I could swear that when my family traveled across the US from Virginia to Nevada, that at some point in a major metro area in Missouri we started getting some bizarre highway exit lettering schemes. I mean things like “Exit 21G”, for example.

Usually you don’t see letters higher than C, and most of the time it’s no higher than B.

What’s the highest-lettered highway exit in the United States, and can you show me a picture of the sign?

Don’t know if it’s the highest, but the exits into the Loop in Chicago go up to I

In Missouri the county highways are designated by single and double letters. This is most obvious in the semi-rural or fully rural parts where any significant road is a county road. But some of the thoroughfares even in urban areas have county letter designations as well.

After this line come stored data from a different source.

compound  symmetry  theory  shear modulus [GPa]
Sr2Pt4Ge3Si  P-4m2  ML-DFT-r2SCAN  31.9
BaZn2Zr2O7  Cm  ML-DFT-r2SCAN  56
CdCoC2O6  P-1  ML-r2SCAN+U  43.6
CaTa5MnO11  P21/c  ML-DFT-r2SCAN  91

Estimates, from a fitted model

For each compound: ML-estimated volume per atom [Å³]; ML-estimated indentation hardness [GPa]
KSi2BH2O7, 11.5 4.82
TlH9Cl3N3, 12.8 0.57
K3MnGe3H2O10, 14.5 3.24
Er5Co2In4 (Pbam), 23 4.03
Cd3Te2Br2, 31 0.75
V6H2F2IN, 11.9 6.6
TlV3S2O12, 13.0 4.85
FeH6BrO4, 10.8 1.58
SnGeSe3, 27 1.14
C26H31Ge, 9.6 1.73
BaSnTe4Ni, 32 1.64
Sr3Sn2P4, 27 3.68
SrCrTeO6, 13.5 6.3
CuPbCl5, 26 0.77
Cs2Ho2Cd2SiO8, 16.3 5.3
AgBiNb2S7, 21 2.10
Na6TaC2Cl3O2, 18.1 2.33
Ce2RhC2, 17.5 6.3
B2N2SrTi14, 15.4 8.0
TiAg4P3, 17.4 2.67
Rb2AgBr3 (Pnma), 35 0.265
GdRu5C17O16, 16.6 4.51
BaNa2MnV2O8 (P-3), 13.6 3.71
KB4MnO6F3, 11.8 4.57
Ca2Mg2Co2Si3, 18.4 6.2
K5CaClO4, 21 1.54
Ca3Gd3B2N7, 14.6 7.0
Co3Bi14, 28 1.19
Ba4TiN4, 22 4.24
CsC2N3, 20 1.90
BiRu (P4/mmm), 21 2.38
Mn0.3Fe0.7Sb2O4F0.49, 15.4 3.05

* triclinic BaFeTeSe [No. 2]: ML-r²SCAN+rVV10 and r²SCAN polaron-renormalized electron effective mass 1.8 m₀
* orthorhombic BaTeO$_3$ [No. 62]: ML-r²SCAN+rVV10 and r²SCAN polaron-renormalized electron effective mass 5 m₀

Machine-learning estimates for real and hypothetical materials (not simulated directly).

Crystal	Functional	Remark	Electron barrier height [eV]
a-Ga0.9In0.1O1.5/SiGe3 interface	ML-r2SCAN with hybrid band edges	a learned potential made the glass; this method failed a lab check	-0.22
amorphous Al0.9Ho0.1O1.29N0.14 on 4H-SiC	ML-r2SCAN with hybrid band edges	a learned potential made the glass; this method failed a lab check; 4f levels left out	0.84
amorphous Tb2O3 on monolayer MoTe2	ML-r2SCAN with hybrid band edges	a learned potential made the glass; this method failed a lab check; 4f levels left out	2.65
amorphous Si0.7Hf0.3O2 on Si	ML-r2SCAN with hybrid band edges	a learned potential made the glass; this method failed a lab check	2.44
a-Hf0.6N0.4O2.2/silicon interface	ML-r2SCAN with hybrid band edges	a learned potential made the glass; this method failed a lab check	1.05
a-Si0.6Ni0.4O1.6/gallium nitride interface	ML-r2SCAN with hybrid band edges	a learned potential made the glass; this method failed a lab check	3.04
a-Ca0.9Al0.1O1.05/gallium nitride interface	ML-r2SCAN with hybrid band edges	a learned potential made the glass; this method failed a lab check	1.22
a-Zr0.6Si0.4O2/4H-SiC interface	ML-r2SCAN with hybrid band edges	a learned potential made the glass; this method failed a lab check	1.13
a-Zr0.7Al0.3O1.59N0.18/gallium nitride interface	ML-r2SCAN with hybrid band edges	a learned potential made the glass; this method failed a lab check	1.36
a-Sc0.8Mg0.2O1.4/gallium nitride interface	ML-r2SCAN with hybrid band edges	a learned potential made the glass; this method failed a lab check	1.70
a-BO1.29N0.14/SiGe interface	ML-r2SCAN with hybrid band edges	a learned potential made the glass; this method failed a lab check	4.02
a-Si0.6Tb0.4O1.8/1L molybdenum disulfide interface	ML-r2SCAN with hybrid band edges	a learned potential made the glass; this method failed a lab check; 4f levels left out	2.91
a-Mg0.8Si0.2O1.2/gallium antimonide interface	ML-r2SCAN with hybrid band edges	a learned potential made the glass; this method failed a lab check	2.39
a-Ga0.6Zr0.4O1.7/1L tungsten diselenide interface	ML-r2SCAN with hybrid band edges	a learned potential made the glass; this method failed a lab check	0.43
a-In0.8Mg0.2O1.4/gallium nitride interface	ML-r2SCAN with hybrid band edges	a learned potential made the glass; this method failed a lab check	-1.44
a-Ta2O5/1L molybdenum disulfide interface	ML-r2SCAN with hybrid band edges	a learned potential made the glass; this method failed a lab check	1.11
amorphous Nd2Zr2O7 on monolayer MoS2	ML-r2SCAN with hybrid band edges	a learned potential made the glass; this method failed a lab check; 4f levels left out	3.16
a-Sc0.6Y0.4O1.5/gallium nitride interface	ML-r2SCAN with hybrid band edges	a learned potential made the glass; this method failed a lab check	1.58
amorphous Zr1O1.22N0.52 on AlGaAs2	ML-r2SCAN with hybrid band edges	a learned potential made the glass; this method failed a lab check	0.25
a-Zr0.7Sr0.3O1.7/silicon interface	ML-r2SCAN with hybrid band edges	a learned potential made the glass; this method failed a lab check	1.44
a-Hf0.6Zr0.4O1.45N0.36/gallium nitride interface	ML-r2SCAN with hybrid band edges	a learned potential made the glass; this method failed a lab check	1.06
a-Nb2O5/Ga2AsSb interface	ML-r2SCAN with hybrid band edges	a learned potential made the glass; this method failed a lab check	0.93
a-Al0.7Ga0.3O1.5/InGaAs2 interface	ML-r2SCAN with hybrid band edges	a learned potential made the glass; this method failed a lab check	2.09
amorphous Ba0.6Hf0.4O1.4 on 4H-SiC	ML-r2SCAN with hybrid band edges	a learned potential made the glass; this method failed a lab check	0.16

Machine-learning estimates (not first-principles results)

[ML-r2SCAN+rVV10] non-crystalline In59Hf20Sb21 (at.%) (remark: a learned potential made the glass): density = 8.16 g/cm³
[ML-r2SCAN] Nb84N16 glass (at.%) (remark: a learned potential made the glass; the modulus is about 15% above a fully relaxed glass's): Young's modulus = 146 GPa
[ML-r2SCAN on a learned potential's paths] Ti2SiO6 (P-1, no. 2), silicon hopping between interstitial positions, ion charge: 2, path: the easiest: migration barrier = 1.71 eV
[ML-r2SCAN+rVV10] Sr2IrC (Immm): shear modulus = 21.0 GPa
[ML-r2SCAN] Ca5Al2Zn3Ga5 (P-62m, no. 189): predicted band gap = 0.00 eV
[ML-r2SCAN and HSE06] Ba2CrAg2F9 (C2/c, no. 15): electronic permittivity = 2.56
[ML-r2SCAN] MoPd3Si4(210) surface (Pnma, no. 62): work function = 4.73 eV
[ML-r2SCANh] Sm3CoO6 (P-1, no. 2) (remark: without LO-TO splitting): top optical phonon = 657 cm⁻¹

Predictions of a model fitted to DFT for materials that may not exist (not calculations)

ML-r2SCAN run on TiHg16Ge15As8P24 (P1), (1-11) surface finished: surface energy = 0.59 J/m2
ML-r2SCAN run on TiSnO4 (100) (Cmmm, orthorhombic) finished: ionization energy = 7.68 eV
ML-r²SCAN+rVV10 with HSE06 band edges run on Fm-3m Al(110) on I4/mmm Sr4P2O(110) (remark: this method failed a lab check) finished: φ_Bn = 0.68 eV
ML-r2SCAN run on In4SCl3 (C2221, orthorhombic) finished: formation energy = -0.83 eV/atom
ML-r2SCAN run on Ta2Pt (I4/mcm, tetragonal) finished: plasma energy = 3.90 eV
ML-r²SCAN with hybrid band edges run on amorphous N0.6Zr0.4O1.7 on GaN (remark: a learned potential made the glass; this method failed a lab check) finished: conduction band discontinuity (N0.6Zr0.4O1.7 minus GaN) = 1.51 eV
ML-r2SCAN run on Nb7Ge3 (Pnma) finished: plasma energy = 2.32 eV
ML-r2SCAN run on IrAsSn (Pmn21, orthorhombic) finished: bulk modulus K = 142 GPa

| Crystal | Symmetry | System | Functional | Remark | ΔE<sub>f</sub>(q = +2) with the Fermi energy at the VBM [eV] |
|---|---|---|---|---|---|
| BiAsO4 | P21/c | C on Bi's site, in the growth that favours it most | ML-r2SCAN with HSE06 band edges | further charges may be stable | 0.83 |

Learned estimates of DFT results for possibly hypothetical materials (not first-principles results).

NaAg2VO3Te (space group P1, triclinic) by ML-DFT (r2SCAN) → formation energy -1.4 eV per atom
MgY2O4 (space group Fd-3m, cubic), (110)-oriented surface by an ML model of the study of adsorption in HSE06 (starting from r²SCAN's structures) → adsorption energy of F by HSE06 -0.4 eV
La3ThO5N (space group P21/m, monoclinic), (001)-oriented surface, from the bulk band edges by ML-DFT (r2SCAN) → ionization potential 4.1 eV
amorphous Se58Ge27Te9Sb6 by ML-r²SCAN with HSE06's shift (remark: a learned potential made the glass; this method failed a lab check) → estimated Tauc gap 1.4 eV
C10H14O3Se (space group P-1, triclinic) by ML-hybrid DFT (HSE06) → estimated band gap 4.7 eV
ZnIn2GeN4 (space group Pmn21) by ML-r²SCANh → electronic permittivity 6.0
Li4Sn2SeO8 (space group Pnnm, orthorhombic) by ML-DFT (r2SCAN) → shear modulus 53 GPa
ScZrN2 (space group P4/mmm, tetragonal), (111)-oriented surface by ML-DFT (r2SCAN) → adsorption energy of CO by r2SCAN -1.1 eV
ML-HSE06 + spin-orbit coupling gives the AlxGa1−xAs (x = 0.1875)/InxGa1−xP (x = 0.4375) heterojunction, (001) orientation, at the in-plane lattice constant of GaAs (remark: this method failed a lab check) a conduction-band edge of In0.4375Ga0.5625P above that of Al0.1875Ga0.8125As of 0.07 eV.
ML-HSE06 + spin-orbit coupling gives the In0.0625Al0.9375As0.875Sb0.125/In0.3125Al0.6875As0.5Sb0.5 heterojunction, (001) orientation, at the in-plane lattice constant of GaAs (remark: this method failed a lab check) a conduction-band edge of In0.3125Al0.6875As0.5Sb0.5 above that of In0.0625Al0.9375As0.875Sb0.125 of 0.02 eV.
ML-HSE06 + spin-orbit coupling gives Hg0.1875Mg0.8125Se/Al0.625Ga0.375As0.5Sb0.5 on InP(001) (remark: this method failed a lab check) a conduction-band edge of Al0.625Ga0.375As0.5Sb0.5 above that of Hg0.1875Mg0.8125Se of 0.71 eV.
ML-HSE06 + spin-orbit coupling predicts that the GaSb/In0.1875Al0.8125As0.375Sb0.625 heterojunction, (001) orientation, at the in-plane lattice constant of GaSb (remark: this method failed a lab check) has a conduction-band edge of In0.1875Al0.8125As0.375Sb0.625 above that of GaSb of 0.32 eV.
ML-HSE06 + spin-orbit coupling predicts that the In0.25Al0.5625Ga0.1875Sb/InP1−xSbx (x = 0.5) heterojunction, (110) orientation, at the in-plane lattice constant of InP0.5Sb0.5 (remark: this method failed a lab check) has a conduction-band edge of InP0.5Sb0.5 above that of In0.25Al0.5625Ga0.1875Sb of -0.88 eV.
ML-HSE06 + spin-orbit coupling gives the AlxGa1−xAs (x = 0.5)/InxAl1−xAs (x = 0.3125) heterojunction, (001) orientation, at the in-plane lattice constant of AlAs0.875Sb0.125 (remark: this method failed a lab check) a conduction-band edge of In0.3125Al0.6875As above that of Al0.5Ga0.5As of -0.03 eV.
ML-HSE06 + spin-orbit coupling predicts that In0.25Al0.125Ga0.625As/In0.5Al0.5P on GaAs(001) (remark: this method failed a lab check) has a conduction-band edge of In0.5Al0.5P above that of In0.25Al0.125Ga0.625As of 0.24 eV.
ML-HSE06 + spin-orbit coupling predicts that InAs0.1875P0.8125/Al0.6875Ga0.3125As0.625P0.375 on GaAs(110) (remark: this method failed a lab check) has a conduction-band edge of Al0.6875Ga0.3125As0.625P0.375 above that of InAs0.1875P0.8125 of 0.42 eV.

Estimates, from a fitted model

# ML-estimated band gap E_g [electron volts]
Cs2Hg3(GeSe4)2 | 2.07
ZnS0.52O0.48 | 2.96
Cr2.4In0.6GeTe2 | 0.55
BiCl2.4I0.6 | 2.60
Ni0.7Fe0.3O | 2.88
V1.5Zn3P0.5O8 | 3.13
Be0.58Zn0.42O | 5.80
Mg2As1.9P0.1O7 (space group C2/m) | 5.75
Cs2K2TiSe4 | 2.45
Al0.79In0.21Sb | 1.51
HfS0.1O1.9 | 5.19
In6Ga3Sb6Te3As | 0.58
LaGeNbO6 | 3.98
H7PN4 | 6.08
Mn0.2Sn0.8O | 1.76
K4Sn(PdI4)3 | 1.14
HgNd2ZnS5 (space group I4/mcm) | 2.26
MnCuSF | 2.54
Rb9Dy13O24 | 5.12
FeMnPt3O8 | 1.29
SmBiS2O8 (space group I-4m2) | 4.11
Hg0.92Mg0.08O | 2.23
Ba2AlAgS4 | 2.94
GaN0.99Sb0.01 | 2.99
## a-SiO2/(Tb,Zr)Ox/a-HfO2 (Tb:Zr = 75:25 in the interlayer)
ML-DFT (r2SCAN) results
remark: a learned potential made the glass; this method failed a lab check; the HfO2 is largely crystalline
threshold voltage shift ΔVth: -0.332 V

## amorphous SiO2/HfO2 with an oxide layer of 75% P and 25% Ga
ML-DFT (r2SCAN) results
remark: a learned potential made the glass; this method failed a lab check; the HfO2 is largely crystalline
threshold voltage shift ΔVth: -0.298 V

## a-SiO2/(Ce,Nd)Ox/a-HfO2 (Ce:Nd = 75:25 in the interlayer)
ML-DFT (r2SCAN) results
remark: a learned potential made the glass; this method failed a lab check; the HfO2 is largely crystalline
threshold voltage shift ΔVth: -0.490 V

## a-SiO2/(Mo,Mg)Ox/a-HfO2 (Mo:Mg = 75:25 in the interlayer)
ML-DFT (r2SCAN) results
remark: a learned potential made the glass; this method failed a lab check; the HfO2 is largely crystalline
threshold voltage shift ΔVth: -0.246 V

## a-SiO2/(Th,Sr)Ox/a-HfO2 (Th:Sr = 75:25 in the interlayer)
ML-DFT (r2SCAN) results
remark: a learned potential made the glass; this method failed a lab check; the HfO2 is largely crystalline
threshold voltage shift ΔVth: -0.614 V

## amorphous SiO2/HfO2 with an oxide layer of 75% W and 25% Sm
ML-DFT (r2SCAN) results
remark: a learned potential made the glass; this method failed a lab check; the HfO2 is largely crystalline
threshold voltage shift ΔVth: -0.257 V

## a-SiO2/(P,Ca)Ox/a-HfO2 (P:Ca = 75:25 in the interlayer)
ML-DFT (r2SCAN) results
remark: a learned potential made the glass; this method failed a lab check; the HfO2 is largely crystalline
threshold voltage shift ΔVth: -0.546 V

## a-SiO2/(V,Sr)Ox/a-HfO2 (V:Sr = 75:25 in the interlayer)
ML-DFT (r2SCAN) results
remark: a learned potential made the glass; this method failed a lab check; the HfO2 is largely crystalline
threshold voltage shift ΔVth: -0.470 V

interface of β-Al0.5In0.25Ga1.25O3 with β-AlIn0.5Ga0.5O3 (substrate: β-Al1.5Ga0.5O3(−201)) | an ML model of a dielectric-dependent hybrid + spin-orbit coupling (remark: this method failed a lab check) | valence band offset ΔE_v (positive if lower in β-AlIn0.5Ga0.5O3) -0.09 eV
interface of SrZr0.25Ti0.75O3 with SrSnO3 (substrate: KNbO3(001)) | an ML model of a dielectric-dependent hybrid + spin-orbit coupling (remark: this method failed a lab check) | valence band offset ΔE_v (positive if lower in SrSnO3) 0.78 eV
According to ML-r²SCAN+rVV10, the (011) surface plane of SrVO3(OH) (P-1) has a surface energy of 0.56 J/m².
According to ML-r2SCAN, the (001) surface plane of CoSi (Pnma) has a surface energy of 2.34 J/m².
At the ML-r2SCAN level, the (10-10) surface plane of Sr2AgAuP2 (P-6m2) shows a surface energy of 0.87 J/m².
According to ML-PBEsol, the (118) surface plane of Y5Hf2Nb3Os10 (I4/mmm) has a surface energy of 2.59 J/m².
At the ML-r2SCAN level, the (10-12) surface of AgScTe2 (P-3m1) shows a surface energy of 0.35 J/m².
According to ML-r2SCAN, the (10-10) surface plane of Ca2LaBiO6 (R3) has a surface energy of 1.04 J/m².
At the ML-r2SCAN level, the (103) surface plane of La4ZrP5 (I4) shows a surface energy of 0.76 J/m².
According to ML-r²SCAN+rVV10, the (011) surface plane of Se5Te (P2/c) has a surface energy of 0.21 J/m².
Output of a DFT surrogate for possibly hypothetical materials (not first-principles results)

In0.125Ga0.875As/CdSe on In0.2325Ga0.7675As(001) was studied in ML-HSE06 + SOC (remark: this method failed a lab check), where its hole barrier from In0.125Ga0.875As into CdSe equals 0.66 eV.
Within ML-HSE06 + SOC, an AlAs/InP0.9375As0.0625 heterostructure (substrate: GaAs(110)) (remark: this method failed a lab check) is found to have a hole barrier from AlAs into InAs0.0625P0.9375 of -0.36 eV.
Within ML-HSE06 + SOC, a GaP/In0.6875Al0.25Ga0.0625As heterostructure (substrate: GaAs(001)) (remark: this method failed a lab check) is found to have a hole barrier from GaP into In0.6875Al0.25Ga0.0625As of -0.39 eV.
Within ML-HSE06 + SOC, a Ga0.6875In0.3125As/GaSb0.4375As0.5625 heterostructure (substrate: GaAs0.125P0.875(001)) (remark: this method failed a lab check) is found to have a hole barrier from In0.3125Ga0.6875As into GaAs0.5625Sb0.4375 of -0.49 eV.
a GaSb0.9375As0.0625/GaSb0.5As0.5 heterostructure (substrate: AlAs0.6875Sb0.3125(110)) was studied in ML-HSE06 + SOC (remark: this method failed a lab check), where its hole barrier from GaAs0.0625Sb0.9375 into GaAs0.5Sb0.5 equals 0.48 eV.
Within ML-HSE06 + SOC, CdTe/Hg0.375Cd0.625S0.25Te0.75 on CdSe0.0625Te0.9375(110) (remark: this method failed a lab check) is found to have a hole barrier from CdTe into Hg0.375Cd0.625S0.25Te0.75 of -0.08 eV.
Within ML-HSE06 + SOC, an In0.9375Al0.0625As0.9375Sb0.0625/AlSb heterostructure (substrate: InP(001)) (remark: this method failed a lab check) is found to have a hole barrier from In0.9375Al0.0625As0.9375Sb0.0625 into AlSb of -0.27 eV.
an In0.25Al0.75As0.9375P0.0625/Al0.5In0.5As heterostructure (substrate: InP(001)) was studied in ML-HSE06 + SOC (remark: this method failed a lab check), where its hole barrier from In0.25Al0.75As0.9375P0.0625 into In0.5Al0.5As equals -0.05 eV.
Within ML-HSE06 + SOC, a Ga0.5In0.5As/Al0.3125In0.6875As heterostructure (substrate: GaSb(001)) (remark: this method failed a lab check) is found to have a hole barrier from In0.5Ga0.5As into In0.6875Al0.3125As of 0.22 eV.
a Ga0.25Al0.75P/GaAs heterostructure (substrate: GaAs(110)) was studied in ML-HSE06 + SOC (remark: this method failed a lab check), where its hole barrier from Al0.75Ga0.25P into GaAs equals -0.78 eV.
Within ML-HSE06 + SOC, a CdS/Ga0.6875In0.3125As heterostructure (substrate: In0.625Al0.375As(001)) (remark: this method failed a lab check) is found to have a hole barrier from CdS into In0.3125Ga0.6875As of -1.43 eV.
Within ML-HSE06 + SOC, an Al0.5In0.5As/Si0.875Ge0.03125Sn0.09375 heterostructure (substrate: AlAs(001)) (remark: this method failed a lab check) is found to have a hole barrier from In0.5Al0.5As into Si0.875Ge0.03125Sn0.09375 of -0.18 eV.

compound & symmetry & method & formation energy per atom [eV atom⁻¹] \\
\hline
Li8TiP2N2 & P-42m & ML-DFT (r2SCAN) & -0.90 \\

When I lived near the edge of St. Louis suburbia Highway K, Highway N, Highway Z and Highway DD were a part of my weekly driving.

These signs are generally white/light gray squares with black letter(s) and black edge. So shaped a lot like the default user avatars here on Discourse, but in inverse video; dark letters on a light background. So an inverse video version of this:
https://avatars.discourse-cdn.com/v4/letter/t/000000/50.png
See also
https://www.google.com/search?q=Missouri+county+highway+signs&tbm=isch

In MO exits off the interstate are numbered by the nearest milepost. And if multiple exits are needed, they’re lettered A, B, or C. I cannot recall anywhere in St. Louis, even in the dense urban with exits close together any C or higher letters. And most A/B combos were things like cloverleafs, where A was the first turnoff before the overpass going one way, and B was the turnoff after the overpassgoing the other way on the same crossing road. It was vanishingly rare that A and B exits led to different roads.

I can’t vouch for every exit in Kansas City, which is the only other “major metro” area in MO.

But I’m going to bet you saw Exit 21 leading to Highway G, rather than Exit 21G

In downtown LA, the start of the 101 freeway coincides with a crisscrossing of I-5, I-10, the Pomona freeway (SR 60), and a number of important surface streets. Exits 1A through 1E are there (street view link).

Not too far from there, the 110 freeway passes over the 101, by Dodger stadium, and over a couple of big surface streets. This leads to having exits 24A through 24D (street view link).

You’re probably thinking of the fittingly named alphabet loop in Kansas City, Missouri. Exit 2A to exit 2Y are represented (except I and O which are too easy to confuse with the numbers 1 and 0), but they’re not all on the same numbered highway.

Cool. I (obviously) did not know that.

I’ve driven to & through KC a few times, but never noticed the alphabet loop as such.